And that is the simple dream that came true for so many of us blessed children, and children’s children: the freedom to dream, and the jobs to earn the livings to pursue the dreams. They lived those ordinary lives; the lives of jobs and second jobs so the kids could go to better schools or have music lessons. My parents did that—as I’m sure many of yours did as well. And I reaped the rewards: the college degree, the good job, the life in the country.

The life in this country, too. This country that, as Arnold Toynbee wrote, is like “a large friendly dog in a very small room… Every time it wags its tail, it knocks over a chair.” This story of mine is not the place to argue our current situation. It is, however, the place to remember our fathers, mothers, husbands, wives, brothers, sisters, sons and daughters and others who have fought and died, or are still fighting and dying, so that we can go on living these dreams. These dreams that I see daily living in the country, living in Wrentham, living a life my parents and their parents never dared dream of.

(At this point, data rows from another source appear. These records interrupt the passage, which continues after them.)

DFT results

crystal  symmetry  experiment  functional  remark  result
AgTaF6 (silver hexafluorotantalate)  P-31c  -  r²SCAN  -  ε∞ 2.31; lattice contribution to the static dielectric constant 3.63; refractive index n 1.52; birefringence 0.037; sub-bandgap reflectance 0.043; αe 9.51 Å³ per formula unit
CaTiO3  Imma  CaTiO3 (Pnma): electronic permittivity 6 (square of refractive index); CaTiO3 (perovskite, Pnma): refractive index 2.34 (at 589 nm), size of the birefringence 0.017 (at 589 nm)  r²SCAN  has imaginary modes  ε∞ 5.63; refractive index n 2.37; birefringence 0.012; sub-bandgap reflectance 0.166; αe 8.11 Å³ per formula unit; highest longitudinal-optic (LO) polar mode frequency 799 1/cm
Ge3O4  Pbam  -  r²SCAN  -  ε∞ 5.03; lattice contribution to the static dielectric constant 8.98; refractive index n 2.24; birefringence 0.366; sub-bandgap reflectance 0.147; αe 12.4 Å³ per formula unit
calcium indium arsenide Ca3In2As4  Pnnm  -  r²SCAN and r²SCAN+rVV10  -  ε∞ 10.4; lattice contribution to the static dielectric constant 8.93; refractive index n 3.22; birefringence 0.086; sub-bandgap reflectance 0.277; αe 41.5 Å³ per formula unit
RbGeBr3 (rubidium germanium tribromide)  Pna21  -  r²SCAN and r²SCAN+rVV10  -  ε∞ 4.06; lattice contribution to the static dielectric constant 5.12; refractive index n 2.01; birefringence 0.052; sub-bandgap reflectance 0.113; αe 20.4 Å³ per formula unit
zircon-type holmium vanadate  -  -  r²SCAN  -  ε∞ 4.00; lattice contribution to the static dielectric constant 7.05; refractive index n 2.00; birefringence 0.190; sub-bandgap reflectance 0.111; αe 9.38 Å³ per formula unit
LiLuF4 (LuLF)  I41/a  refractive index 1.49 (single crystal, at 1000 nm, along c)  r²SCAN  -  ε∞ 2.28; lattice contribution to the static dielectric constant 5.35; refractive index n 1.51; birefringence 0.028; sub-bandgap reflectance 0.041; αe 4.90 Å³ per formula unit
strontium manganese hafnium nitride SrMnHfN3  P21/m  -  HSE  -  ε∞ 6.73; refractive index n 2.59; birefringence 0.653; sub-bandgap reflectance 0.197; αe 14.3 Å³ per formula unit
CaCrO4  Cmcm  -  r²SCAN  -  ε∞ 3.14; lattice contribution to the static dielectric constant 5.11; refractive index n 1.77; birefringence 0.074; sub-bandgap reflectance 0.078; αe 9.06 Å³ per formula unit
barium zinc vanadium oxide BaZn2V2O8  P-3  -  r²SCAN  -  ε∞ 3.22; lattice contribution to the static dielectric constant 5.21; refractive index n 1.79; birefringence 0.034; sub-bandgap reflectance 0.081; αe 22.1 Å³ per formula unit
Ca2VO4Cl  Pbcm  -  HSE  -  ε∞ 3.21; refractive index n 1.79; birefringence 0.028; sub-bandgap reflectance 0.081; αe 12.5 Å³ per formula unit
cadmium scandium selenide CdSc2Se4  Fd-3m  -  r²SCAN and r²SCAN+rVV10  -  ε∞ 7.61; lattice contribution to the static dielectric constant 7.90; refractive index n 2.76; birefringence 0.000; sub-bandgap reflectance 0.219; αe 29.1 Å³ per formula unit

I heard the Veteran’s Day salute shots in time today. Got to walk to the corner in time to see the veterans come. I remember the first time a few years back. I was walking the driveway when I first saw them coming up the road: several older men in uniforms marching to the intersection of Sheldon Road and West Street, where a memorial boulder is etched for Eric Lee Hatch. I pick up trash and replace his wreath sometimes; he was a veteran who died at home in January 1968 as a result of injuries suffered in the Vietnam War. I think of the space as a larger memorial; when the veterans come here on Veteran’s Day, they come in silent reverence, their uniforms tight but still fitting, still representative of so many pasts, so many pains. And yet still representative of America and service to your country. Not because you agree with those who run the country, but because you know the dreams are worth fighting for.


This little ceremony is probably repeated thousands-fold throughout America on a holiday like Veterans Day. Some ceremonies have more in attendance, some have more to remember. But it’s like a hidden spirit, a spine here in America – reminding us we have those quiet men (and women) that know duty. They’re still being born, because they’re still signing up, still serving and, sadly, still dying. And still worth remembering, even when they have gone.

Even when they lived to be 84, like my Dad, who died the way we all should – at home surrounded by family, his war just a memory overshadowed by his ordinary, wonderful life.